Thu May 31, 2012 5:30pm EDT
(Reuters) - Roger Clemens' defense team tried again on Thursday to show at his federal trial that the former pitcher's stunning late-career success was the product of hard work and smart pitching, not performance-enhancing drugs, according to media reports.
Clemens won his seventh Cy Young Award in 2004 - the summer he turned 42 - in his first season with the Houston Astros, after ending the season with an impressive 2.98 earned run average.
Clemens' late-career success "did not surprise me, knowing his mechanics and his work ethic," said Phil Garner, Clemens' manager when he pitched for the Astros from 2004-2006, according to USA Today.
Clemens is on trial for the second time on federal charges of lying in 2008 to the House of Representatives' Committee on Oversight and Government Reform, which was investigating drug use in Major League Baseball.
His first trial ended last year in a mistrial.
Earlier, prosecutors and defense attorneys debated at length over whether the estranged wife of the government's key witness would testify for the defense.
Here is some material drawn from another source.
At the r2SCAN level, orthorhombic Ca3B2N4 (space group Pnnm, No. 58) shows a highest phonon frequency of 1827 cm-1, a highest longitudinal phonon frequency at gamma of 1823 cm-1, a mean phonon frequency of 462 cm-1, a Debye temperature of the mean phonon frequency of 887 K, a widest phonon gap of 612 cm-1 and a zero point energy of 86.0 meV/atom. According to r2SCAN, cubic LiGaRh4O8 (space group F-43m, No. 216) has a highest phonon frequency of 637 cm-1, a highest longitudinal phonon frequency at gamma of 637 cm-1, a mean phonon frequency of 399 cm-1, a Debye temperature of the mean phonon frequency of 766 K, a widest phonon gap of 26 cm-1 and a zero point energy of 74.3 meV/atom. At the r2SCAN level, monoclinic Gd3(BO3)2F3 (space group C2/c, No. 15) shows a highest phonon frequency of 1393 cm-1, a highest longitudinal phonon frequency at gamma of 1393 cm-1, a mean phonon frequency of 428 cm-1, a Debye temperature of the mean phonon frequency of 821 K, a widest phonon gap of 247 cm-1 and a zero point energy of 79.6 meV/atom. According to r2SCAN+rVV10, orthorhombic Ba2MgAsP (space group Cmc21, No. 36) has a highest phonon frequency of 319 cm-1, a highest longitudinal phonon frequency at gamma of 319 cm-1, a mean phonon frequency of 146 cm-1, a Debye temperature of the mean phonon frequency of 280 K, a widest phonon gap of 6 cm-1 and a zero point energy of 27.2 meV/atom. At the r2SCAN level, monoclinic Ba2NdAlO5 (space group P21, No. 4) shows a highest phonon frequency of 797 cm-1, a highest longitudinal phonon frequency at gamma of 797 cm-1, a mean phonon frequency of 291 cm-1, a Debye temperature of the mean phonon frequency of 558 K, a widest phonon gap of 75 cm-1 and a zero point energy of 54.1 meV/atom. According to r2SCAN, monoclinic SnP2O7 (space group P21/c, No. 14) has a highest phonon frequency of 1274 cm-1, a highest longitudinal phonon frequency at gamma of 1274 cm-1, a mean phonon frequency of 525 cm-1, a Debye temperature of the mean phonon frequency of 1007 K, a widest phonon gap of 236 cm-1 and a zero point energy of 97.7 meV/atom. At the r2SCAN level, tetragonal Sr5B4TeO14 (space group P4/mnc, No. 128) shows a highest phonon frequency of 1481 cm-1, a mean phonon frequency of 459 cm-1, a Debye temperature of the mean phonon frequency of 880 K, a widest phonon gap of 232 cm-1, a zero point energy of 85.3 meV/atom and an isochoric specific heat at 298 K of 0.493 J/(g K). At the r2SCAN level, P2O5 (space group Fdd2) shows a highest phonon frequency of 1410 cm-1, a highest longitudinal phonon frequency at gamma of 1410 cm-1, a mean phonon frequency of 569 cm-1, a Debye temperature of the mean phonon frequency of 1091 K, a widest phonon gap of 176 cm-1 and a zero point energy of 105.8 meV/atom. When P2O5 (amorphous) is measured, the Debye temperature is 307 K (from elastic constants). At the r2SCAN+U level, tetragonal Rb2CoF4 (space group I4/mmm, No. 139) shows a highest phonon frequency of 480 cm-1, a highest longitudinal phonon frequency at gamma of 451 cm-1, a mean phonon frequency of 195 cm-1, a Debye temperature of the mean phonon frequency of 373 K, a widest phonon gap of 0 cm-1 and a zero point energy of 36.2 meV/atom. At the r2SCAN level, C15 TiCr2 shows a highest phonon frequency of 410 cm-1, a mean phonon frequency of 248 cm-1, a Debye temperature of the mean phonon frequency of 476 K, a widest phonon gap of 0 cm-1, a zero point energy of 46.1 meV/atom and an isochoric specific heat at 298 K of 0.436 J/(g K). According to r2SCAN+rVV10, rhombohedral Na4LiCe3Se8 (space group R-3m, No. 166) has a highest phonon frequency of 228 cm-1, a mean phonon frequency of 124 cm-1, a Debye temperature of the mean phonon frequency of 238 K, a widest phonon gap of 0 cm-1, a zero point energy of 23.1 meV/atom and an isochoric specific heat at 298 K of 0.335 J/(g K). According to r2SCAN+rVV10, Cs3Y2I9 (space group P63/mmc) (remark: has imaginary modes) has a highest phonon frequency of 204 cm-1 and a highest longitudinal phonon frequency at gamma of 203 cm-1. According to r2SCAN, tetragonal TiGeSb (space group P4/nmm, No. 129) has a highest phonon frequency of 265 cm-1, a mean phonon frequency of 172 cm-1, a Debye temperature of the mean phonon frequency of 329 K, a widest phonon gap of 10 cm-1, a zero point energy of 31.9 meV/atom and an isochoric specific heat at 298 K of 0.290 J/(g K). At the r2SCAN level, AgNO3 (space group R3c) shows a highest phonon frequency of 1420 cm-1, a highest longitudinal phonon frequency at gamma of 1420 cm-1, a mean phonon frequency of 472 cm-1, a Debye temperature of the mean phonon frequency of 906 K, a widest phonon gap of 493 cm-1 and a zero point energy of 87.8 meV/atom. According to r2SCAN+U, YMnO3 (space group P63cm) has a highest phonon frequency of 759 cm-1, a mean phonon frequency of 347 cm-1, a Debye temperature of the mean phonon frequency of 666 K, a widest phonon gap of 18 cm-1, a zero point energy of 64.5 meV/atom and an isochoric specific heat at 298 K of 0.507 J/(g K). At the r2SCAN level, orthorhombic YF3 (space group Cmcm, No. 63) shows a highest phonon frequency of 506 cm-1, a highest longitudinal phonon frequency at gamma of 506 cm-1, a mean phonon frequency of 278 cm-1, a Debye temperature of the mean phonon frequency of 533 K, a widest phonon gap of 9 cm-1 and a zero point energy of 51.7 meV/atom. At the r2SCAN+rVV10 level, orthorhombic ZrTe5 (space group Cmcm, No. 63) (remark: may be too low, without LO-TO splitting) shows a highest phonon frequency of 235 cm-1. According to r2SCAN+U, monoclinic CoNbO4 (space group C2/m, No. 12) has a highest phonon frequency of 1009 cm-1, a highest longitudinal phonon frequency at gamma of 1009 cm-1, a mean phonon frequency of 430 cm-1, a Debye temperature of the mean phonon frequency of 824 K, a widest phonon gap of 13 cm-1 and a zero point energy of 79.9 meV/atom. At the r2SCAN+rVV10 level, triclinic Se2S (space group P1, No. 1) shows a highest phonon frequency of 380 cm-1, a mean phonon frequency of 162 cm-1, a Debye temperature of the mean phonon frequency of 312 K, a widest phonon gap of 49 cm-1, a zero point energy of 30.2 meV/atom and an isochoric specific heat at 298 K of 0.366 J/(g K). At the r2SCAN level, orthorhombic Sr2SnS3F2 (space group Pnma, No. 62) shows a highest phonon frequency of 427 cm-1, a mean phonon frequency of 194 cm-1, a Debye temperature of the mean phonon frequency of 372 K, a widest phonon gap of 19 cm-1, a zero point energy of 36.0 meV/atom and an isochoric specific heat at 298 K of 0.428 J/(g K). At the r2SCAN level, trigonal Tl3V5O14 (space group P31m, No. 157) shows a highest phonon frequency of 1052 cm-1, a highest longitudinal phonon frequency at gamma of 1050 cm-1, a mean phonon frequency of 355 cm-1, a Debye temperature of the mean phonon frequency of 681 K, a widest phonon gap of 121 cm-1 and a zero point energy of 66.0 meV/atom. According to r2SCAN+rVV10, trigonal EuMg2Bi2 (space group P-3m1, No. 164) (remark: may be too low, without LO-TO splitting) has a highest phonon frequency of 260 cm-1. According to r2SCAN+rVV10, SrCaAuSb (space group F-43m) has a highest phonon frequency of 195 cm-1, a highest longitudinal phonon frequency at gamma of 169 cm-1, a mean phonon frequency of 95 cm-1, a Debye temperature of the mean phonon frequency of 182 K, a widest phonon gap of 10 cm-1 and a zero point energy of 17.7 meV/atom. According to r2SCAN, monoclinic KGaCr2O8 (space group C2/m, No. 12) has a highest phonon frequency of 1048 cm-1, a highest longitudinal phonon frequency at gamma of 1048 cm-1, a mean phonon frequency of 403 cm-1, a Debye temperature of the mean phonon frequency of 773 K, a widest phonon gap of 331 cm-1 and a zero point energy of 74.9 meV/atom. According to r2SCAN+U, orthorhombic Ba2CrO4 (space group Pnma, No. 62) (remark: has imaginary modes) has a highest phonon frequency of 807 cm-1 and a highest longitudinal phonon frequency at gamma of 807 cm-1. At the r2SCAN+rVV10 level, hexagonal K6MnSe4 (space group P63mc, No. 186) shows a highest phonon frequency of 220 cm-1, a highest longitudinal phonon frequency at gamma of 220 cm-1, a mean phonon frequency of 116 cm-1, a Debye temperature of the mean phonon frequency of 222 K, a widest phonon gap of 13 cm-1 and a zero point energy of 21.5 meV/atom. According to r2SCAN+U, tetragonal spinel FeCr2O4 has a highest phonon frequency of 686 cm-1, a mean phonon frequency of 395 cm-1, a Debye temperature of the mean phonon frequency of 758 K, a widest phonon gap of 0 cm-1, a zero point energy of 73.5 meV/atom and an isochoric specific heat at 298 K of 0.570 J/(g K). In the lab, FeCr2O4 (chromite, Fd-3m) shows a Debye temperature of 695 K (from elastic constants). At the r2SCAN level, tetragonal LaZnPO (space group P4/nmm, No. 129) shows a highest phonon frequency of 547 cm-1, a highest longitudinal phonon frequency at gamma of 547 cm-1, a mean phonon frequency of 221 cm-1, a Debye temperature of the mean phonon frequency of 424 K, a widest phonon gap of 0 cm-1 and a zero point energy of 41.1 meV/atom. At the r2SCAN level, rhombohedral ZrNb3(PO4)6 (space group R3, No. 146) (remark: has imaginary modes; may be too low, without LO-TO splitting) shows a highest phonon frequency of 1252 cm-1. At the r2SCAN level, AgCuAl2S4 (space group I-42m) shows a highest phonon frequency of 497 cm-1, a highest longitudinal phonon frequency at gamma of 495 cm-1, a mean phonon frequency of 239 cm-1, a Debye temperature of the mean phonon frequency of 459 K, a widest phonon gap of 44 cm-1 and a zero point energy of 44.5 meV/atom. According to r2SCAN, Mg2CdZnS4 (space group I-42m) has a highest phonon frequency of 404 cm-1, a highest longitudinal phonon frequency at gamma of 404 cm-1, a mean phonon frequency of 221 cm-1, a Debye temperature of the mean phonon frequency of 424 K, a widest phonon gap of 17 cm-1 and a zero point energy of 41.1 meV/atom. According to r2SCAN, monoclinic Mg3Al2N4 (space group C2/c, No. 15) has a highest phonon frequency of 867 cm-1, a highest longitudinal phonon frequency at gamma of 867 cm-1, a mean phonon frequency of 437 cm-1, a Debye temperature of the mean phonon frequency of 839 K, a widest phonon gap of 0 cm-1 and a zero point energy of 81.3 meV/atom.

The testimony of Eileen McNamee, who is in the middle of a divorce from Clemens' former strength trainer, Brian McNamee, could prove damaging to the prosecution's case.
Brian McNamee has testified that he injected Clemens with steroids and human growth hormone in 1998, 2000 and 2001. Clemens testified that McNamee injected him with vitamin B-12.
At issue now is Eileen McNamee's immunity, which was granted during the government's investigation into whether Clemens lied to Congress under oath when he denied that he had ever used performance enhancing drugs.
McNamee's estranged husband's testimony and cross-examination implicated her in a number of illegal activities, prosecutors argued, and the parameters of her immunity from prosecution remain unclear, according to USA Today. Defense attorneys countered that her testimony would contradict Brian McNamee's claims.
"I would suspect, based on what I've heard, the department will be able to give her immunity (so the defense can call her as a witness)," U.S. District Court Judge Reggie Walton said, according to USA Today.